The key to successful NIR and XRF spectrum technology is “a good laboratory program because the wet chemistry ultimately determines the accuracy of the instrument,” reports Eden. 

Much like NIR, XRF equipment is calibrated using a set of primary or secondary standards derived through traditional wet chemistry, or other analytical techniques such as Inductively Coupled Plasma (ICP) elemental analysis. The XRF instrument analyzes these standards for elements of interest and develops calibration curves for each element stored in the system’s software.

“Unknown samples are prepared in exactly the same way as the primary standards and are analyzed against the calibration curves to determine the elemental make up of each sample,” Eden explains.

testing-ingredient-samples The nutritional data gathered in Cargill's research labs is used to generate accurate and efficient animal feed formulations for optimal animal performance. | Cargill Animal Nutrition

In CAN’s lab, dry, ground ingredient samples are pressed into discs through the application of 20 metric tons of pressure to create a flat surface. CAN’s EDXRF unit has an auto sampler capable of analyzing up to 28 samples – but it typically runs five to six samples at a time. The machine then generates spectral data and applies it against CAN’s models to generate results.

“Samples are hit with X-rays and the electrons move out of their shell and then other electrons fill that space so the machine can pick up on the energy of the element,” he says. “Each element has its own unique signature that can be used to quantify mineral content.”

Plaisance adds, “So when you present the samples to the instrument, it bombards them with X-rays, exciting atoms specific for each element within the sample, and you are able to look at all the different elements in one scan.”

Additional benefits

In addition to rapid mineral analysis, safety ranked high among the unit’s greatest benefits for CAN. Unlike ICP, which requires the use of strong acids, XRF scans are conducted without chemicals.

“Without the use of acids, we are making the procedure safer for the technician and creating much less waste in the environment,” Plaisance says, noting that sample disposal does not require any special conditions.

Also, in comparison to ICP, XRF units produce repeatable results over long periods of time without recalibration. Unit accuracy can be validated daily by running a control sample.

“It’s a plug-and-play instrument,” says Daniel Pecard, Bruker AXS senior applications scientist – XRF. “It fits on a standard lab bench and uses a standard power outlet – no gas. There’s a 20-minute start-up procedure – and as long as the system is turned on – you don’t have to wait much longer.”

Arkady Buman, NA XRF Product Manager, Bruker AXS, adds: Once you have the instrument installed, your day-to-day cost is basically nonexistent.

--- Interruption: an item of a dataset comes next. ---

1.57, "screened hybrid": 1.9, "r²SCAN+rVV10": 1.17, "rev-vdW-DF2": 1.11, "r²SCAN+rVV10 with spin–orbit coupling": 1.04, "G₀W₀ from r²SCAN, on HSE06's structure": 1.67}, "valence_band_from_the_vacuum_eV": {"HSE06": -5.22, "screened hybrid": -5.4, "r²SCAN+rVV10": -5.08, "rev-vdW-DF2": -5.08, "r²SCAN+rVV10 with spin–orbit coupling": -4.95}, "static_screening_length_in_r²SCAN+rVV10_Å": 67.6, "carriers_trapped_by_the_perfect_sheet": {"about": "In the same cells and methods, the sheet with no defect was searched for a pair of holes or of electrons that traps itself, from joined atoms and broken bonds, and in HSE06 for a single carrier, from a few distortions. A positive depth means that they are lower trapped than in the band, and a negative one that the state is metastable. No barrier to trapping was calculated, and none of this was checked against a measurement.", "states": [{"carriers": "an electron", "structure_in_HSE06": "No bond is made or broken. The largest moment is 0.78 μB, on Mo.", "transition": "(0/-1)", "below_the_conduction_band_eV": {"HSE06": -0.06, "screened hybrid": 0.02}}, {"carriers": "two electrons", "structure_in_HSE06": "No bond is made or broken. The largest moment is 0.80 μB, on Mo.", "transition": "(0/-2)", "below_the_conduction_band_eV": {"HSE06": -0.33, "screened hybrid": -0.24}}]}, "formation_energy_eV_per_formula_unit": {"HSE06": -1.0, "r²SCAN+rVV10": -0.66, "rev-vdW-DF2": -0.53}}, "formation_energy_when_neutral_eV": {"caution": "Some of these results are doubtful; see the notes after them.", "from bcc Li": {"HSE06": 0.99, "r²SCAN+rVV10": 1.14, "rev-vdW-DF2": 1.47}, "notes_on_the_results": {"caution": ["At the charge 0 the same atoms were 0.9 eV lower as another defect, in HSE06, which isn't counted."]}}, "energy_released_as_the_free_neutral_atom_joins_the_sheet_eV": {"HSE06": 0.56, "r²SCAN+rVV10": 0.48, "rev-vdW-DF2": 0.09}, "charge_with_the_Fermi_level_at_mid_gap": {"HSE06": "0", "screened hybrid": "0", "r²SCAN+rVV10": "0", "rev-vdW-DF2": "0"}, "charges_stable_within_the_gap": {"HSE06": [0, -1], "screened hybrid": [1, 0, -1]}, "charge_transition_levels": [{"transition": "(+1/0)", "caution": "Some of these results are doubtful; see the notes after them.", "from_the_vacuum_eV": {"HSE06": -5.39, "screened hybrid": -5.29, "r²SCAN+rVV10": -5.29, "rev-vdW-DF2": -5.12, "r²SCAN+rVV10 with spin–orbit coupling": -5.24}, "above_the_valence_band_eV": {"HSE06": -0.17, "screened hybrid": 0.11, "r²SCAN+rVV10": -0.22, "rev-vdW-DF2": -0.04, "r²SCAN+rVV10 with spin–orbit coupling": -0.29}, "below_the_conduction_band_eV": {"HSE06": 1.74, "screened hybrid": 1.79, "r²SCAN+rVV10": 1.39, "rev-vdW-DF2": 1.15, "r²SCAN+rVV10 with spin–orbit coupling": 1.33}, "notes_on_the_results": {"caution": ["At the charge +1 the carrier is lower when spread over the cell in HSE06, where a higher state that holds it is counted. At the charge +1 the same atoms were 1.9 eV lower as another defect, in r²SCAN+rVV10's rough search, which isn't counted. At the charge 0 the same atoms were 0.9 eV lower as another defect, in HSE06, which isn't counted."]}}, {"transition": "(0/-1)", "caution": "Some of these results are doubtful; see the notes after them.", "from_the_vacuum_eV": {"HSE06": -3.94, "screened hybrid": -3.94, "r²SCAN+rVV10": -4.03, "rev-vdW-DF2": -4.26, "r²SCAN+rVV10 with spin–orbit coupling": -4.01}, "above_the_valence_band_eV": {"HSE06": 1.27, "screened hybrid": 1.46, "r²SCAN+rVV10": 1.04, "rev-vdW-DF2": 0.82, "r²SCAN+rVV10 with spin–orbit coupling": 0.93}, "below_the_conduction_band_eV": {"HSE06": 0.3, "screened hybrid": 0.44, "r²SCAN+rVV10": 0.13, "rev-vdW-DF2": 0.29, "r²SCAN+rVV10 with spin–orbit coupling": 0.11}, "notes_on_the_results": {"caution": ["At the charge 0 the same atoms were 0.9 eV lower as another defect, in HSE06, which isn't counted."]}}, {"transition": "(-1/-2)", "from_the_vacuum_eV": {"HSE06": -3.37, "screened hybrid": -3.36, "r²SCAN+rVV10": -3.42, "rev-vdW-DF2": -3.53, "r²SCAN+rVV10 with spin–orbit coupling": -3.41}, "above_the_valence_band_eV": {"HSE06": 1.84, "screened hybrid": 2.04, "r²SCAN+rVV10": 1.65, "rev-vdW-DF2": 1.55, "r²SCAN+rVV10 with spin–orbit coupling": 1.53}, "below_the_conduction_band_eV": {"HSE06": -0.27, "screened hybrid": -0.13, "r²SCAN+rVV10": -0.48, "rev-vdW-DF2": -0.44, "r²SCAN+rVV10 with spin–orbit coupling": -0.5}, "notes_on_the_results": {"caution": ["In HSE06 and the screened hybrid the perfect sheet's own level for trapped electrons is deeper than this one or within 0.2 eV of it, so in this step the defect holds them little better, if at all."]}}], "agreement_of_the_methods": "HSE06, r²SCAN+rVV10 and rev-vdW-DF2 agree on the sign of the formation energy from the elements, and span 0.48 eV, or 33% of the largest. HSE06, screened hybrid, r²SCAN+rVV10 and rev-vdW-DF2 agree on its charge at mid-gap. From the vacuum, the 4 functionals' (+1/0) levels span 0.27 eV, or 17% of HSE06's gap. From the vacuum, the 4 functionals' (0/-1) levels span 0.32 eV, or 20% of HSE06's gap. From the vacuum, the 4 functionals' (-1/-2) levels span 0.17 eV, or 11% of HSE06's gap.", "states": [{"charge": 1, "method": "HSE06", "net_spin_μB": 2, "structure": "One Li lies in the sheet's middle plane, in a hollow, with 3 Mo at 2.40 Å and 6 Te at 2.66 (×4) and 2.67 (×2) Å. Of the host's atoms, these have drawn together: Mo–Mo from 3.51 to 3.11 Å and Mo–Mo from 3.51 to 3.13 Å.", "largest_moments_μB": ["Mo 0.90", "Mo 0.86", "Mo 0.77", "Mo -0.21", "Mo -0.12", "Mo -0.09", "Mo -0.08"], "Bader_charges_e": ["Li +0.79"], "one_electron_levels_in_the_gap_eV": {"HSE06": ["0.28: up, empty, 61% on Mo, 37% on Te", "1.02: down, empty, 67% on Mo, 30% on Te", "1.22: down, empty, 70% on Mo, 26% on Te", "1.27: down, empty, 69% on Mo, 26% on Te, 5% on Li"], "r²SCAN+rVV10 with spin–orbit coupling": ["0.54: empty", "0.67: empty", "0.75: empty"]}, "charge_correction_eV": 0.64, "nearest_atoms": ["Li 0.00 0.00 0.00", "Mo -0.01 2.40 0.00", "Mo 2.06 -1.22 0.00", "Mo -2.07 -1.23 0.00", "Te -0.01 -1.98 1.75", "Te -0.01 -1.98 -1.75", "Te 1.76 1.03 1.70", "Te 1.76 1.03 -1.70", "Te -1.78 1.03 1.70", "Te -1.78 1.03 -1.70", "Mo -0.01 -4.04 0.00", "Mo 3.58 2.08 0.00", "Mo -3.59 2.08 0.00"], "next_states_found": [{"higher_by_eV": {"HSE06": 0.0}, "net_spin_μB": 0, "structure": "One Li lies in the sheet's middle plane, in a hollow, with 3 Mo at 2.38 (×2) and 2.43 Å and 6 Te at 2.61 (×2) and 2.69 (×4) Å. Its moments are opposed (a broken-symmetry state), so this isn't a true gap between multiplets."}]}, {"charge": 0, "method": "HSE06", "net_spin_μB": 3, "structure": "One Li lies in the sheet's middle plane, in a hollow, with 3 Mo at 2.40 Å and 6 Te at 2.66 Å.", "largest_moments_μB": ["Mo 1.00", "Mo 1.00", "Mo 1.00", "Mo -0.08", "Mo -0.08", "Mo -0.08", "Mo -0.08"], "Bader_charges_e": ["Li +0.80"], "one_electron_levels_in_the_gap_eV": {"HSE06": ["1.24: down, empty, 65% on Mo, 31% on Te", "1.39 (×2): down, empty, 72% on Mo, 24% on Te"], "r²SCAN+rVV10 with spin–orbit coupling": ["0.72: empty", "0.87 (×2): empty"]}, "nearest_atoms": ["Li 0.00 0.00 -0.01", "Mo 2.08 -1.20 0.00", "Mo -2.08 -1.20 0.00", "Mo 0.00 2.40 0.00", "Te 0.00 -2.04 -1.71", "Te 1.77 1.02 -1.71", "Te -1.77 1.02 -1.71", "Te 0.00 -2.04 1.70", "Te 1.77 1.02 1.70", "Te -1.77 1.02 1.71", "Mo 0.00 -4.13 0.00", "Mo 3.58 2.07 0.00", "Mo -3.58 2.07 0.00"], "next_states_found": [{"higher_by_eV": {"HSE06": 0.07}, "net_spin_μB": 1, "structure": "One Li lies in the sheet's middle plane, in a hollow, with 3 Mo at 2.40 Å and 6 Te at 2.66 (×4) and 2.67 (×2) Å. Its moments are opposed (a broken-symmetry state), so this isn't a true gap between multiplets."}]}, {"charge": -1, "method": "HSE06", "net_spin_μB": 2, "structure": "One Li lies in the sheet's middle plane, in a hollow, with 3 Mo at 2.38 and 2.40 (×2) Å and 6 Te at 2.64 (×4) and 2.67 (×2) Å.", "largest_moments_μB": ["Mo 0.95", "Mo 0.95", "Mo 0.12", "Mo 0.11", "Mo -0.09", "Mo -0.09", "Mo 0.09"], "Bader_charges_e": ["Li +0.80"], "one_electron_levels_in_the_gap_eV": {"HSE06": ["0.09: up, filled, 68% on Mo, 30% on Te", "0.54: up, filled, 69% on Mo, 25% on Te, 5% on Li", "0.54: down, filled, 68% on Mo, 28% on Te, 5% on Li", "1.36: down, empty, 69% on Mo, 27% on Te", "1.46: down, empty, 73% on Mo, 23% on Te"], "r²SCAN+rVV10 with spin–orbit coupling": ["0.07: filled", "0.23: filled", "0.61: filled", "0.86: empty", "0.89: empty"]}, "charge_correction_eV": 0.64, "nearest_atoms": ["Li 0.00 0.00 0.00", "Mo 2.06 -1.19 0.00", "Mo -0.03 2.40 0.00", "Mo -2.10 -1.18 0.00", "Te 1.74 1.02 -1.70", "Te -0.02 -2.02 -1.70", "Te 1.74 1.02 1.70", "Te -0.02 -2.02 1.70", "Te -1.78 1.03 -1.71", "Te -1.77 1.03 1.71", "Mo -0.02 -4.11 0.00", "Mo 3.55 2.07 0.00", "Mo -3.59 2.07 0.00"], "next_states_found": [{"higher_by_eV": {"HSE06": 0.04}, "net_spin_μB": 0, "structure": "One Li lies in the sheet's middle plane, in a hollow, with 3 Mo at 2.38 and 2.41 (×2) Å and 6 Te at 2.64 (×4) and 2.68 (×2) Å. Its moments are opposed (a broken-symmetry state), so this isn't a true gap between multiplets."}, {"higher_by_eV": {"HSE06": 0.17}, "net_spin_μB": 4, "structure": "One Li lies in the sheet's middle plane, in a hollow, with 3 Mo at 2.41 Å and 6 Te at 2.65 (×2) and 2.67 (×4) Å. Of the host's atoms, these have drawn together: Mo–Mo from 3.51 to 3.13 Å."}]}, {"charge": -2, "method": "HSE06", "net_spin_μB": 1, "structure": "One Li lies in the sheet's middle plane, in a hollow, with 3 Mo at 2.38 and 2.42 (×2) Å and 6 Te at 2.61 (×4) and 2.70 (×2) Å.", "largest_moments_μB": ["Mo 0.69", "Mo 0.69", "Mo -0.50", "Mo 0.27", "Mo 0.27", "Mo -0.14", "Mo -0.11"], "Bader_charges_e": ["Li +0.80"], "one_electron_levels_in_the_gap_eV": {"HSE06": ["0.14: up, filled, 67% on Mo, 31% on Te", "0.23: up, filled, 63% on Mo, 34% on Te", "0.66: up, filled, 68% on Mo, 27% on Te, 5% on Li", "0.48: down, filled, 67% on Mo, 28% on Te, 5% on Li", "0.75: down, filled, 72% on Mo, 25% on Te", "1.49: down, empty, 71% on Mo, 25% on Te"], "r²SCAN+rVV10 with spin–orbit coupling": ["0.19: filled", "0.27: filled", "0.52: filled", "0.59: filled", "0.64: filled", "0.97: empty"]}, "charge_correction_eV": 2.59, "nearest_atoms": ["Li 0.00 0.00 -0.01", "Mo -2.06 -1.19 -0.01", "Mo 2.14 -1.13 -0.01", "Mo 0.09 2.42 -0.01", "Te 0.05 -1.99 1.68", "Te 0.05 -1.99 -1.69", "Te -1.70 1.04 1.68", "Te -1.70 1.04 -1.69", "Te 1.80 1.04 1.71", "Te 1.80 1.04 -1.73", "Mo 0.05 -4.10 0.00", "Mo -3.53 2.10 0.00", "Mo 3.59 2.07 0.00"]}], "lowest_neutral_shapes_of_the_search": [{"method": "r²SCAN+rVV10, roughly, in the small cell", "above_the_lowest_eV": 0.0, "net_spin_μB": 3, "structure": "One Li lies in the sheet's middle plane, in a hollow, with 3 Mo at 2.40 Å and 6 Te at 2.67 (×3) and 2.68 (×3) Å."}, {"method": "r²SCAN+rVV10, roughly, in the small cell", "above_the_lowest_eV": 0.61, "net_spin_μB": 1, "structure": "One Mo lies in the sheet's middle plane, in a hollow, with 2 Mo at 2.59 Å, 1 Li at 2.68 Å and 6 Te at 2.68 (×2), 2.71 (×2) and 2.84 (×2) Å. One Li lies 1.28 Å sideways from a site of Mo, with 4 Te at 2.58 (×2) and 2.69 (×2) Å and 3 Mo at 2.63, 2.68 and 2.84 Å. From it, that site's other neighbours are 2 Te at 3.91 Å."}, {"method": "r²SCAN+rVV10, roughly, in the small cell", "above_the_lowest_eV": 1.3, "net_spin_μB": 5, "structure": "One Mo lies in the sheet's middle plane, in a hollow, with 2 Mo at 2.62 and 2.64 Å, 6 Te at 2.69 (×2), 2.73 (×2) and 2.85 (×2) Å and 1 Li at 2.80 Å. One Li lies in the sheet's middle plane, in a hollow, with 3 Mo at 2.62, 2.64 and 2.80 Å and 6 Te at 2.63 (×2), 2.67 (×2) and 2.93 (×2) Å. A site of Mo is empty, and around it Te–Te is 3.36, 3.57, 3.62, 3.75 (×2), 3.86 (×2) and 3.91 (×2) Å, against 3.54 and 3.59 Å in the perfect sheet."}, {"method": "r²SCAN+rVV10, roughly, in the small cell", "above_the_lowest_eV": 2.33, "net_spin_μB": 1, "structure": "One Mo lies 0.37 Å from the sheet's middle plane, in a hollow, with 1 Li at 2.61 Å, 2 Mo at 2.62 and 2.69 Å and 6 Te at 2.66, 2.70, 2.82 (×2), 2.84 and 2.92 Å. One Mo lies 0.16 Å from the sheet's middle plane, in a hollow, with 2 Mo at 2.65 Å and 7 Te at 2.69, 2.71 (×2), 2.75, 2.88, 2.96 and 3.02 Å. One Li lies 0.94 Å along the normal and 0.64 Å sideways from a site of Mo, with 4 Te at 2.40, 2.60, 2.62 and 2.65 Å and 3 Mo at 2.61, 3.19 and 3.38 Å. From it, that site's other neighbours are 2 Te at 4.15 and 4.20 Å. A site of Mo is empty, and around it Te–Te is 3.29, 3.47 (×2), 3.52, 3.58, 3.61, 3.69, 3.78 and 4.13 Å, against 3.54 and 3.59 Å in the perfect sheet. Those two sites are 3.54 Å apart, in one plane of atoms. Of the host's atoms, these have drawn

When you run ICP you have consumables which could run – depending on the usage – up to $30,000 to $40,000 dollars per year.”

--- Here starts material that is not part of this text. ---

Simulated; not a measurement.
{"formula": "La3Ir3O11", "space_group": "Pn-3", "property": "core-level shift in X-ray photoemission", "of": {"line": "Ir 4f", "reference": "iridium, in space group 225"}, "method": {"name": "r²SCAN without spin–orbit coupling, with a core electron lifted to the Fermi level on one atom in a supercell of 68 atoms, and the valence electrons relaxed (ΔSCF). Our own script subtracts the reference crystal's result", "program": "VASP 6.6.1", "known_error": "Our only tests on magnets were ten lines of Fe, Co, Ni, NiO, Co₃Sn₂S₂, CuBi₂O₄ and VN (to which r²SCAN gives moments), of which divalent Cu's lay 1.5 eV below the measured one, and the others from 0.7 below to 0.4 above, while in ionic oxides without moments most lines were about 1 eV too high."}, "notes": ["A positive shift is a higher binding energy than the reference's. The initial-state part is from the level's depth in the ground state, and the screening part is positive where the hole is screened less well than in the reference. Satellites, vibrations and surfaces are left out.", "The level's depth is from the crystal's own cell, and the screening part from two runs of the supercell with the same settings, with the hole and without. There the hole's atom is a species of its own, and the others may have softer PAW files.", "The reference was calculated at its measured structure.", "The remaining notes are on the crystal's structure and ground state.", "Without a U, r²SCAN can turn an insulating oxide or halide with moments into a metal.", "The magnetic orders were compared without spin–orbit coupling, which is strong on Ir, and can change which is lowest.", "r²SCAN can give a metal moments that are too large, or that the real one lacks, and can choose the wrong order."], "caution": "Some of these results are doubtful; see the notes after them.", "structure": {"origin_choice": 2, "cell": {"a": 9.501}, "sites": [["La", "4b", 0, 0, 0], ["La", "8e", 0.3863, 0.3863, 0.3863], ["Ir", "12g", 0.0926, 0.75, 0.25], ["O", "8e", 0.1444, 0.1444, 0.1444], ["O", "12f", 0.614, 0.25, 0.25], ["O", "24h", 0.042, 0.0852, 0.747]], "relaxed_in": "r²SCAN", "starting_structure": "a measured one from the Crystallography Open Database"}, "values": {"binding_energy_from_the_fermi_level_eV": 61.08, "binding_energy_shift_eV": 0.28, "initial_state_part_eV": 0.4, "screening_part_eV": -0.12, "counted_from": "the Fermi level", "reference_counted_from": "the Fermi level"}, "ground_state": {"method": "r²SCAN", "program": "our DFT code", "energy_above_hull_meV_per_atom": 0, "magnetic_order": "ferrimagnetic", "kind_of_order_is_decided_in_this_method": false}, "notes_on_the_results": {"notes": ["The spins were started in the crystal's ferrimagnetic order. The reference, iridium, is calculated with no moments allowed, so any shift includes what the moments themselves do. The calculated moment on Ir, if it is real, would split the line into a multiplet. That is left out, since the level is averaged over both spins, so a spectrum's tallest peak may lie elsewhere.", "A magnetic oxide or halide that has no gap here may be a false metal, whose orbitals can rearrange throughout the supercell once the hole lowers the symmetry, and so make the hole too cheap. A cell of 136 atoms gives the same cost within 0.1 eV, which shows no sign of such a rearrangement. It doesn't tell whether the real crystal has a gap.", "The remaining notes are on the crystal's structure and ground state.", "The magnetic order is undecided, since the lowest states are too close to rank with confidence.", "Spin–orbit coupling takes the ground state's largest spin moment from 0.44 to 0.14 μB."]}, "run_times": {"this_property": ["VASP, r²SCAN ground state with its core levels, 2 runs: 13 s (1 atom, 24×24×24 k-mesh) and 6.8 h (68 atoms, 108 k-points, spin-polarised) on 16 vCPUs (AMD EPYC).", "VASP, r²SCAN ΔSCF core-level binding energy from a ground state and a core-hole run, 3 runs: from 4.0 min (27 atoms, 4×4×4 k-mesh) to 3.2 h (136 atoms, 16 k-points, spin-polarised) on 16 vCPUs, summing to 4.2 h.", "Together these used 175 vCPU-hours.", "Its runs, timed or not, include those on its reference."]}}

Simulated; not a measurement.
{"formula": "La4Co2In5", "space_group": "P2/m", "property": "magnetic ground state among collinear orders", "method": {"name": "r²SCAN", "program": "dft", "known_error": "On metals of V to Ni other than oxides and halides in our tests, it told rightly whether a magnet has a net moment or is an antiferromagnet in 82 of 96, made strong magnets' net moments 14% too large on average, and gave moments to 13 of 22 that have no magnetic order. Its competing phases and elements may have used any of our builds. Put on one zero, their energies agreed within 0.13 meV per atom in nine of ten, but about one magnetic run in fifty ended in another state."}, "notes": ["The moments are spins alone, and a site's is that within a sphere whose radius is about 0.4 of its atom's shortest bond.", "A label such as La1 counts that element's sites, in the structure's order.", "Moments that are too large can reverse the polarisation's sign, as they do in iron.", "r²SCAN puts the magnetic metals Cr, Fe and Co too low in energy beside many of their compounds, so one that has been made can seem unstable, most of all where that element is among its competing phases.", "In our tests r²SCAN made most magnetic metals' net moments too large, a few by over half. A weak moment can be several times too large, and even a large one may not be real."], "caution": "Some of these results are doubtful; see the notes after them.", "structure": {"cell": {"a": 7.983, "b": 3.723, "c": 9.977, "beta": 95.87}, "sites": [["La", "2m", 0.2624, 0, 0.5544], ["La", "2m", 0.3394, 0, 0.1506], ["Co", "2n", 0.4439, 0.5, 0.3834], ["In", "1b", 0, 0.5, 0], ["In", "2n", 0.0535, 0.5, 0.3045], ["In", "2n", 0.3083, 0.5, 0.8463]], "relaxed_in": "r²SCAN", "starting_structure": "a calculated one from the Alexandria database"}, "values": {"magnetic_order": "ferromagnetic", "kind_of_order_is_decided_in_this_method": false, "net_moment_μB_per_formula_unit": 1.38, "magnetisation_T": 0.054, "site_moments_μB": {"La1": -0.16, "La2": -0.12, "Co": 1.5}, "spin_polarisation_at_fermi_level_percent": -20, "list_of_orders": [{"order": "spins opposed in none of the Co–Co pairs at 2.41 Å, none at 3.72 Å, all at 7.68 Å and none at 7.79 Å", "energy_meV_per_magnetic_atom": -0.1}, {"order": "parallel spins", "energy_meV_per_magnetic_atom": 0}, {"order": "spins opposed in none of the Co–Co pairs at 2.41 Å, none at 3.72 Å, none at 7.68 Å and all at 7.79 Å", "energy_meV_per_magnetic_atom": 1.0}, {"order": "spins opposed in none of the Co–Co pairs at 2.41 Å, none at 3.72 Å, all at 7.68 Å and all at 7.79 Å", "energy_meV_per_magnetic_atom": 2.4}, {"order": "spins opposed in all of the Co–Co pairs at 2.41 Å, none at 3.72 Å, none at 7.68 Å and all at 7.79 Å", "energy_meV_per_magnetic_atom": 161}]}, "ground_state": {"method": "r²SCAN", "program": "dft", "energy_above_hull_meV_per_atom": 167}, "notes_on_the_results": {"notes": ["By their coarse meshes of k-points, the list's energies can be several meV off.", "The polarisation is averaged over about 0.1 eV, and is negative since it favours the minority spin.", "The magnetic order is undecided, since the lowest states are too close to rank with confidence. One of them has opposed spins and no net moment, and the values are for another.", "This is the lowest state found from 18 collinear starts. The list's distances and energies, per Co, are from rougher runs with fewer k-points, on the structure relaxed from parallel spins. With the full k-points, and relaxed only where that promised a gain, the best other state lies 2.2 meV per Co higher. The list leaves out further states, from +56 up."]}}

According to Buman, the easy-to-use system also requires very little training due to its intuitive, touch-screen interface. 

CAN plans to move forward with XRF

Currently, CAN’s sister lab in Spressa, Italy, also operates an XRF unit and the company recently purchased one for a lab in Mexico. It plans to introduce an additional four XRF systems in 2015.

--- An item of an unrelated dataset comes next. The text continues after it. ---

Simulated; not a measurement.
{"formula": "Mg(OH)2", "space_group": "P-3m1", "property": "relaxed structure and ground state", "method": {"name": "rVV10", "program": "VASP 6.6.1", "in_general": "The crystal is relaxed with density functional theory in VASP, a plane-wave PAW code, using rVV10, a nonlocal van der Waals functional, with spin. DFT starts from a learned potential's guess (PET-MAD or PET-OMat) where that lies near the starting structure, and from the starting structure too where the guess goes far. A few collinear magnetic orders are tried wherever a moment survives, and the relaxation keeps the starting symmetry unless such an order lowers it. All this is at 0 K, for perfectly ordered crystals, without zero-point energy, spin–orbit coupling or a Hubbard U. VASP gives the energies, forces and stresses, and our own optimiser moves the atoms and the cell, with the stress corrected for the finite cutoff."}, "structure": {"cell": {"a": 3.178, "c": 4.679}, "sites": [["Mg", "1a", 0, 0, 0], ["O", "2d", "1/3", "2/3", 0.223], ["H", "2d", "1/3", "2/3", 0.4304]], "relaxed_in": "rVV10", "starting_structure": "a measured one from the Crystallography Open Database", "before_relaxation": {"space_group": "P-3m1", "cell": {"a": 3.142, "c": 4.766}, "sites": [["Mg", "1a", 0, 0, 0], ["O", "2d", "1/3", "2/3", 0.2216], ["H", "2d", "1/3", "2/3", 0.4303]]}}, "values": {"volume_Å3_per_atom": 8.19, "density_g_per_cm3": 2.37, "formation_energy_eV_per_atom": -1.856, "band_gap_eV": 4.18, "least_direct_gap_eV": 4.18, "magnetic_order": "none"}, "measured": ["Measured at an unlisted temperature: a = 3.142 Å and c = 4.766 Å (Neues Jahrbuch für Mineralogie. Monatshefte, page 137, 1967; COD 1000054). The relaxed volume is 0.4% larger. In the measured cell, the relaxed fractional coordinates put every atom within 0.01 Å of its measured place."], "notes_on_the_results": {"notes": ["Relaxed Mg(OH)₂: space group P-3m1, 5 atoms in the primitive cell, 8.19 Å³ per atom, 2.37 g/cm³", "Neighbours: Mg has 6 O at 2.11 Å [MgO₆ octahedron, angles 82 to 98°]. O has 1 H at 0.97 Å and 3 Mg at 2.11 Å. H has 1 O at 0.97 Å, and faces 3 O at 2.45 Å (O–H···O 131°). The shortest Mg–Mg distance is 3.18 Å.", "The strongest bonds, judged by their lengths, form layers, and the shortest contact between those is H–H at 1.95 Å. Between atoms other than H it is O–O at 3.18 Å.", "Formation energy: −1.856 eV per atom, from hcp Mg (space group P6_3/mmc), O₂ molecules and H₂ molecules.", "Magnetism: no moments survive from a start with parallel spins.", "Band gap (rVV10): 4.18 eV, direct, at Γ."]}, "run_times": {"this_calculation": ["VASP, rVV10 single point (5 atoms, 144 k-points, spin-polarised, light settings): 13 s on 16 vCPUs (AMD EPYC).", "The learned potential PET-OMat, finite-difference Hessian to precondition DFT's relaxation, 2 runs (5 atoms): 8 to 9 s each on 4 vCPUs (AMD EPYC).", "VASP, rVV10 relaxation, 2 runs (5 atoms): 24 s (144 k-points, 4 steps) and 34 s (576 k-points, 3 steps) on 16 vCPUs (AMD EPYC).", "VASP, rVV10 single point with band energies (5 atoms, 240 k-points, bands at 196 k-points): 22 s on 16 vCPUs (AMD EPYC).", "Together these used 26 vCPU-minutes."]}}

“We’d like to see this deployed in as many locations as necessary,” Plaisance says.

Given its size and scale, CAN has a unique advantage in utilizing both NIR and XRF technology. Eden feels smaller feed operations may have a hard time calibrating an XRF system given their limited access to sample data and may be better off outsourcing their mineral analysis.

Buman agrees, “There’s a lot of potential in the feed industry, but it does need some development.”